> [What the task requires] According to the text about summarizing by a variable with dplyr, what kind of vector was group_by not written to take?
** Text for analysis follows **
7

Using dplyr, I'd like to summarize [sic] by a variable that I can vary (e.g. in a loop or apply-style command).

Typing the names in directly works fine:

library(dplyr)
ChickWeight %>% group_by( Chick, Diet ) %>% summarise( mw = mean( weight ) )

But group_by wasn't written to take a character vector, so passing in results is harder.

v <- "Diet"
ChickWeight %>% group_by( c( "Chick", v ) ) %>% summarise( mw = mean( weight ) )
## Error

I'll post one solution, but curious to see how others have solved this.
** End of Text for analysis **
** Supplied entries follows **
Q: What does ML-r²SCAN+rVV10 give for Ba2NF (01-12) [R-3m]/NaYS2 (0001) [R-3m] (remark: this method failed a lab check)?
A: The work of separation is 0.81 J/m^2.

Task: estimate the ML-r²SCAN+rVV10 result for Pnma Co2Si(101) on I4/mcm Ir3Si(101) (remark: this method failed a lab check).
Answer: work of separation 5.15 J/m^2

Q: What does ML-r²SCAN+rVV10 give for HoMg (100) [Pm-3m]/TiC (100) [Fm-3m] (remark: this method failed a lab check)?
A: The work of separation is 2.61 J/m^2.

Task: estimate the ML-r²SCAN+rVV10 result for CaWO4 (001) [I4_1/a]/LaAlO3 (100) [Pm-3m], lattice match 3 (remark: this method failed a lab check).
Answer: work of separation 1.57 J/m^2

Task: estimate the ML-r²SCAN+rVV10 result for Fm-3m Pt(111) on Cc Cu2GeSe3(010) (remark: this method failed a lab check).
Answer: work of separation 2.11 J/m^2

Q: What does ML-r²SCAN+rVV10 give for R-3m NaYS2(10-14) on R-3m GeSb2Te4(0001) (remark: this method failed a lab check)?
A: The work of separation is 0.33 J/m^2.

Task: estimate the ML-r²SCAN+rVV10 result for Cu2CdSiSe4 (110) [Pmn2_1]/Al2O3 (01-12) [R-3c] (remark: this method failed a lab check).
Answer: work of separation 0.48 J/m^2

Q: What does ML-r²SCAN+rVV10 give for Ba5Sb4 (100) [Cmce]/CdZnTe2 (100) [P-4m2] [zincblende (110)] (remark: this method failed a lab check)?
A: The work of separation is 0.87 J/m^2.

Task: estimate the ML-r²SCAN+rVV10 result for Sn (101) [I4_1/amd]/Ti2AlC (0001) [P6_3/mmc] (remark: this method failed a lab check).
Answer: work of separation 3.35 J/m^2

Task: estimate the ML-r²SCAN+rVV10 result for GeS (100) [Pnma]/TiN (100) [Fm-3m] (remark: this method failed a lab check).
Answer: work of separation 0.75 J/m^2

Task: estimate the ML-r²SCAN+rVV10 result for LaAlO3 (01-12) [R-3c]/CuGaS2 (110) [I-42d] (remark: this method failed a lab check).
Answer: work of separation 1.47 J/m^2

Q: What does ML-r²SCAN+rVV10 give for ScPtSb (110) [F-43m]/Ca4Sb2O (001) [I4/mmm], lattice match 2 (remark: this method failed a lab check)?
A: The work of separation is 1.05 J/m^2.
Sr3WN4 [Pmn21, no. 31], Nb substituting for W (Nb_W) by ML-DD-RSH-CAM (remark: further charges may be stable) -> transition level above valence band (0/-1) 1.30 eV
I4/mmm In(110) on R-3 CaPtF6(01-12), fit 3 by ML-r²SCAN+rVV10 (remark: this method failed a lab check) -> work of separation 0.93 J/m²
CaHf0.25Sn0.75O3/SrSnO3 on CaZr0.75Ti0.25O3(001) by an ML model of a dielectric-dependent hybrid + SOC (remark: this method failed a lab check) -> electron barrier from the first layer into the second -1.17 eV
B2 VTc(110) on top of cubic lanthanum antimonide (100) by ML-r²SCAN+rVV10 (remark: this method failed a lab check) -> work of separation 2.44 J/m²
Pu2O2(CN2) [P-3m1, no. 164], at 300 kelvin by ML-r2SCAN -> isotopically pure lattice thermal conductivity 6.1 W/(m K)
a-Sb14Si28Te58 by ML-r²SCAN with HSE06's shift (remark: a learned potential made the glass; this method failed a lab check) -> predicted Tauc gap 1.05 eV
Sc2WOs3 [P-3m1, no. 164] by ML-r2SCAN -> plasma frequency 3.57 eV
IrGeWO6 [P42nm, no. 102], at 300 kelvin by ML-r²SCAN+U -> isotopically pure lattice thermal conductivity 22.8 W/(m K)
Pd on GaN(0001) by ML-r²SCAN with HSE06 band edges (remark: this method failed a lab check) -> electron barrier 1.47 eV
amorphous Sb45Al31Y24 oxynitride with 37% N by ML-HSE06 (remark: a learned potential made the glass) -> predicted gap with tail states 3.03 eV
FeAsO3 [Pnma, no. 62] by ML-r²SCAN+U -> electron effective mass 5.3 m_e
magnesium telluride–Hg0.3125Cd0.6875S0.5Te0.5 heterointerface on ZnTe(001) by ML-HSE06 + SOC (remark: this method failed a lab check) -> electron barrier from the first layer into the second -1.58 eV
RhAsS [Pmn21, no. 31] by ML-HSE06 -> predicted band gap 0.93 eV
a-Mg0.5Al0.35Ti0.11Ga0.04O1.305 by an ML model of a learned potential -> density 3.14 g/cm³
CaRh5 [P-62m, no. 189] by ML-r2SCAN -> shear modulus 72 GPa
LaMn2Si2 [I4/mmm], (101) surface by ML-r2SCAN -> surface energy 1.52 J/m2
** End of Supplied entries **
> [Expected output] A character vector.